Exercise directions:
Look for the word "Fermi" in the entries and copy every line where it shows up.

Record excerpts below:

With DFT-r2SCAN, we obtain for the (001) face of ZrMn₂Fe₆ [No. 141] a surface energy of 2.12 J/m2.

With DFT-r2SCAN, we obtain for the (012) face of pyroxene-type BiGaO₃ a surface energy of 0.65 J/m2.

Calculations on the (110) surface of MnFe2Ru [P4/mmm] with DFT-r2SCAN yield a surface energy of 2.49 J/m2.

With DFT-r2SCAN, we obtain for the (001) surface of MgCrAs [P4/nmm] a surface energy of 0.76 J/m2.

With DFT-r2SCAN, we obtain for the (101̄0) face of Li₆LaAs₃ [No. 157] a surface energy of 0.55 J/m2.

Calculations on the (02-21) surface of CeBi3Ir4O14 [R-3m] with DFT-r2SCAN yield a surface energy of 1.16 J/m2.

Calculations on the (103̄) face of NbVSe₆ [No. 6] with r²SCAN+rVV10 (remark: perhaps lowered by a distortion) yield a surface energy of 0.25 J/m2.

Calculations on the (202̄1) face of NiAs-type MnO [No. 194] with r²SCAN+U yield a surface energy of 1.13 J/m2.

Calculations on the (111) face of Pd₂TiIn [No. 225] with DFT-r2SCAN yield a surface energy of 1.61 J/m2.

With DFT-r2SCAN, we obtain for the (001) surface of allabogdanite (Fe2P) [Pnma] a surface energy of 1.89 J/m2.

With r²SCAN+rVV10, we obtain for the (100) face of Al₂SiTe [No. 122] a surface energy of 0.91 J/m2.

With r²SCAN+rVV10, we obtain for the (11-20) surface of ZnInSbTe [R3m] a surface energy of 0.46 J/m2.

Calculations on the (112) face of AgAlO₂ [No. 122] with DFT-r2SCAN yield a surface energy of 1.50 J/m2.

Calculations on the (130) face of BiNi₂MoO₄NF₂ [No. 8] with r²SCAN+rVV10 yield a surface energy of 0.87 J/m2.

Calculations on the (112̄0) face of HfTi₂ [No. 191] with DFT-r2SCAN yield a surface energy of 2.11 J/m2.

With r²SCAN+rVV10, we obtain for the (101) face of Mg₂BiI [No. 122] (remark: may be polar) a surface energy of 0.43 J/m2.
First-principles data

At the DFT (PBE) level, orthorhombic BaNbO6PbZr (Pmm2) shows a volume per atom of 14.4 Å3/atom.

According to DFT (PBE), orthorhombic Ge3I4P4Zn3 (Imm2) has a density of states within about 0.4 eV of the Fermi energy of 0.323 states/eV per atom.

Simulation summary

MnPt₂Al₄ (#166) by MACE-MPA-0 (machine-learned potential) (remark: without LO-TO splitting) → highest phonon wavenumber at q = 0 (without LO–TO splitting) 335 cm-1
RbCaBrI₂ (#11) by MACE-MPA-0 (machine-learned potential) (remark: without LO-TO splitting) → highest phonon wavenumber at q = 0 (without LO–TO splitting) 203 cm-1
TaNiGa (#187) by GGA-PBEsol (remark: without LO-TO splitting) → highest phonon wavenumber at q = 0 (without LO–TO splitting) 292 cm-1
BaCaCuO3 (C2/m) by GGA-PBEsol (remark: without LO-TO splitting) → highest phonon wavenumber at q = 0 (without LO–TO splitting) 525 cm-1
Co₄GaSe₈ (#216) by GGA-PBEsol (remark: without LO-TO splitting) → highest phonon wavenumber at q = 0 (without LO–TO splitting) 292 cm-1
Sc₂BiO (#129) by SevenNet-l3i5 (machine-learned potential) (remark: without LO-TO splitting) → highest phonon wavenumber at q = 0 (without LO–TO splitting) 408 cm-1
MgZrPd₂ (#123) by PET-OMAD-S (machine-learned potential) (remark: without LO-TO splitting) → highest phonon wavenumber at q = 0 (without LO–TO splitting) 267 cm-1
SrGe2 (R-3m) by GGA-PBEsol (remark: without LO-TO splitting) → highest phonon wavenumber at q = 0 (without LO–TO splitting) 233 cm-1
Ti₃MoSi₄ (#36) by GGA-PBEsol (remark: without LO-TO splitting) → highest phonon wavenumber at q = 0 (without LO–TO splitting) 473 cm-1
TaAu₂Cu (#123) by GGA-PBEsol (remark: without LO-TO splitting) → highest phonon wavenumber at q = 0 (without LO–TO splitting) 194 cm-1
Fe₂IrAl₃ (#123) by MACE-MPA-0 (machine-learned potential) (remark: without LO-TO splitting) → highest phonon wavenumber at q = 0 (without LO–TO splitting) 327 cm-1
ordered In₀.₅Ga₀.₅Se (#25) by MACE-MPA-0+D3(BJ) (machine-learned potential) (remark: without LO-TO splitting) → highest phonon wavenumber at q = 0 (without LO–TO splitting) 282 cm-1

End of Record excerpts.
Record excerpts below:

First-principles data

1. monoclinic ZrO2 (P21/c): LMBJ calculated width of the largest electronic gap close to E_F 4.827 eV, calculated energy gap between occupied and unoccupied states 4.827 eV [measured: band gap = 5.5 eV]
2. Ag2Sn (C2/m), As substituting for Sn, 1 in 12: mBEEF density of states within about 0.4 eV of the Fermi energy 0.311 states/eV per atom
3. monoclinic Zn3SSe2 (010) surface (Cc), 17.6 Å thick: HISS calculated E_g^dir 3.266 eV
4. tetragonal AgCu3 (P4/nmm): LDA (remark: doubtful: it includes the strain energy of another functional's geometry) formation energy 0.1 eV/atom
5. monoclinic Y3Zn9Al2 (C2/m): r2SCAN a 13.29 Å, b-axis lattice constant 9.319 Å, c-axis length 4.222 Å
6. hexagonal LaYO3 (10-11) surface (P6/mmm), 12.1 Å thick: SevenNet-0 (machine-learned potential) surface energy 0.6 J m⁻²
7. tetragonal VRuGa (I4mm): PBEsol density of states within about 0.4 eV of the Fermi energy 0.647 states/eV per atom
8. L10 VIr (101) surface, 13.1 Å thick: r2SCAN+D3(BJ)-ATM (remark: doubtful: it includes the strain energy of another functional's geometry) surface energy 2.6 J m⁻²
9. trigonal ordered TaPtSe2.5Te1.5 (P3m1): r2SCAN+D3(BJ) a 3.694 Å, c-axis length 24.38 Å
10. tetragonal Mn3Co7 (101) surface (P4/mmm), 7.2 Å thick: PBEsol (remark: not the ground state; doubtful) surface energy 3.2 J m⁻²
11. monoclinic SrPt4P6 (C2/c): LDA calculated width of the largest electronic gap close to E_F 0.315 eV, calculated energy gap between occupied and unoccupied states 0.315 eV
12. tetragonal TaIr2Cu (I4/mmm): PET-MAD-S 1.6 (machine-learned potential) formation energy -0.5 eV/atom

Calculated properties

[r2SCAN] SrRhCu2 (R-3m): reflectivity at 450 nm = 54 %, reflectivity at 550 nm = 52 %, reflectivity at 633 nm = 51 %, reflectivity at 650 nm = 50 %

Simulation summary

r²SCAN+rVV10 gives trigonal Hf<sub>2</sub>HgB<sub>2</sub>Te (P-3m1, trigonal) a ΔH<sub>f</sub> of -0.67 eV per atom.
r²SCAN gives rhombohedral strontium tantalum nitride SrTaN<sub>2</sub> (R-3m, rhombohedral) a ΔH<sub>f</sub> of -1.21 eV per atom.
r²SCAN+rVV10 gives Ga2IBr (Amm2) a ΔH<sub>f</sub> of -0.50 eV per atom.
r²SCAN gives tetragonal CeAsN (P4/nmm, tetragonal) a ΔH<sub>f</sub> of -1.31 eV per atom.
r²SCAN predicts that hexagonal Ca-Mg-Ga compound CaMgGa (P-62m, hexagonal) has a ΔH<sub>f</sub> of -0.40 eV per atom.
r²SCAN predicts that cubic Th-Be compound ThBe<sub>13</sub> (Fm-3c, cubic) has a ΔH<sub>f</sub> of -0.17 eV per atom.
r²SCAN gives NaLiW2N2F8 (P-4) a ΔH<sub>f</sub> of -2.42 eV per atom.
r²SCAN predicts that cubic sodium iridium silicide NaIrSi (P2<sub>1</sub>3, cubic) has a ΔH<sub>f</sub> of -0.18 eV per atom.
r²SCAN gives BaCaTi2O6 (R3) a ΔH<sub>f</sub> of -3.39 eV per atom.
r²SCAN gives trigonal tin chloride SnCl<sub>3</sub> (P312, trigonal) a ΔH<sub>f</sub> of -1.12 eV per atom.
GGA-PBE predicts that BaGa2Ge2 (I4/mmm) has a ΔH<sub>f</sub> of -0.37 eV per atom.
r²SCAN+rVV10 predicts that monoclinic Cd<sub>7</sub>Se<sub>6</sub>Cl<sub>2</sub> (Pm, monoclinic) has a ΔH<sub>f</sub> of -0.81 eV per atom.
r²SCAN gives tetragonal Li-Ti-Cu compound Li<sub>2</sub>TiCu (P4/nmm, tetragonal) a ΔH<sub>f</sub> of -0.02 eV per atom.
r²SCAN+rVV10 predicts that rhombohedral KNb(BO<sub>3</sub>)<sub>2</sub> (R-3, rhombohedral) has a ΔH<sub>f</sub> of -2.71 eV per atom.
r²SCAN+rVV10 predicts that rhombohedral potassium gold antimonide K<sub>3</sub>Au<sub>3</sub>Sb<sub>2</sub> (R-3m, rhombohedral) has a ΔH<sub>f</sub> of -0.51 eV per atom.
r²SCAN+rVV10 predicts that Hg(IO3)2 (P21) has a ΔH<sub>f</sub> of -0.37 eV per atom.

End of Record excerpts.

Problem solution:
According to DFT (PBE), orthorhombic Ge3I4P4Zn3 (Imm2) has a density of states within about 0.4 eV of the Fermi energy of 0.323 states/eV per atom.
2. Ag2Sn (C2/m), As substituting for Sn, 1 in 12: mBEEF density of states within about 0.4 eV of the Fermi energy 0.311 states/eV per atom
7. tetragonal VRuGa (I4mm): PBEsol density of states within about 0.4 eV of the Fermi energy 0.647 states/eV per atom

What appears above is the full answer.